As the EU institutions publish a great number of documents every day, learning how these digital trackers work is essential to gaining insight in the procedures leading to the adoption of legal acts. Below you can read more about the functioning of these trackers and how best to use them!
Commission Work Programme
A good start to any initiative to track the EU policy-making cycle is to take a look at the Commission Work Programme. This work program is published yearly and details what the (legislative) plans of the Commission are the upcoming year.
Consilium is the shared website of the European Council and the Council of the EU. It allows users to search for EU documents, which can be prompted through the use of an interinstitutional code or title. This number is used throughout the EU institutions in order to simplify working procedures.
For example, the (previous) Waste Framework Directive (WFD) is referred to as: 2005/0281/COD.
Furthermore, via the Consilium website, it is possible to gain insight into the agendas, minutes and official documents of the Council of the European Union and Coreper 1 and 2. For example, searching for the interinstitutional number of the WFD returns a significant amount of results. Unlike the other trackers mentioned in this Theory Module, Consilium does not provide an overview or status of a specific EU legislative process. As the main portal for the Council, it is still helpful to visit the website and take account of the latest (legislative) documents by the Council or the European Council.

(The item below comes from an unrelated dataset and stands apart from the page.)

Computed values

* NiTiTeO6 (P42nm): r²SCAN+U bulk modulus B 198 GPa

Computed values

[TASK on r²SCAN geometries] Ti-substituted In2O3 (Ia-3, 6.25% of the In sublattice, dopant concentration 1.9×10²¹ cm⁻³), dopants: neutral and periodic, site neighbors: 6 O, lattice: undoped r2SCAN, site symmetry: 2, SOC: off (remark: the same calculation in HSE06 missed its lab check; another form is close in energy, and other methods may prefer it; dopant states pin the Fermi level, so the carrier count is an estimate): calculated shift in bandgap energy from the undoped to the doped crystal (host-like band edges) = 0.095 eV
[TASK on r²SCAN geometries] SiGe:Al (F-43m, N_Al = 3.7×10²⁰ cm⁻³, 1.56% of Ge sites), chemically ordered alloy, periodic neutral impurities, r2SCAN lattice of the undoped host, spin-orbit coupling neglected (remark: the same calculation in HSE06 missed its lab check): calculated shift in bandgap energy from the undoped to the doped crystal (host-like band edges) = -0.041 eV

This database covers most texts published by the EU-institutions and is updated frequently. Its main source is the Official Journal of the European Union. The site is maintained by the Publications Office of the EU. The Publications Office is an interinstitutional office tasked with publishing the publications of the EU institutions. It allows the user to search for documents using titles, but also interinstitutional codes. Not only is it possible to find all relevant documents usring EUR-Lex, it also possible to monitor the status of EU legislative procedures.
For example, this overview shows how the recent legislative process amending the WFD unfolded between the Commission, Council and Parliament and which positions were taken in the decisionmaking process.
Oeil is the legislative observatory for the European Parliament. It provides roughly the same overview of the EU legislative process as EUR-Lex, but this website is particularly aimed at the European Parliament. It is an especially useful source for information about the EU legislative process within the European Parliament by providing overviews of scheduled debates, votes in parliamentary committees and assigned rapporteurs for specific legislative procedures.
For example, on this webpage, Oeil provides an overview of the legislative process regarding the WFD. Under key events, it shows the particular process the commission proposal went through in the Parliament. Moreover, it shows detailed information about the negotiation teams involved for each of the institutions.
This service is maintained by volunteers who obtain their data from the website of the European Parliament, EP plenary minutes and parliamentary committee agendas. It is a unique tool that combines multiple sources into a comprehensive legislative monitoring instrument.
For example, on the dossier page of the website, it is possible to see the current status of numerous legislative proposals in the EP, including the responsible rapporteur.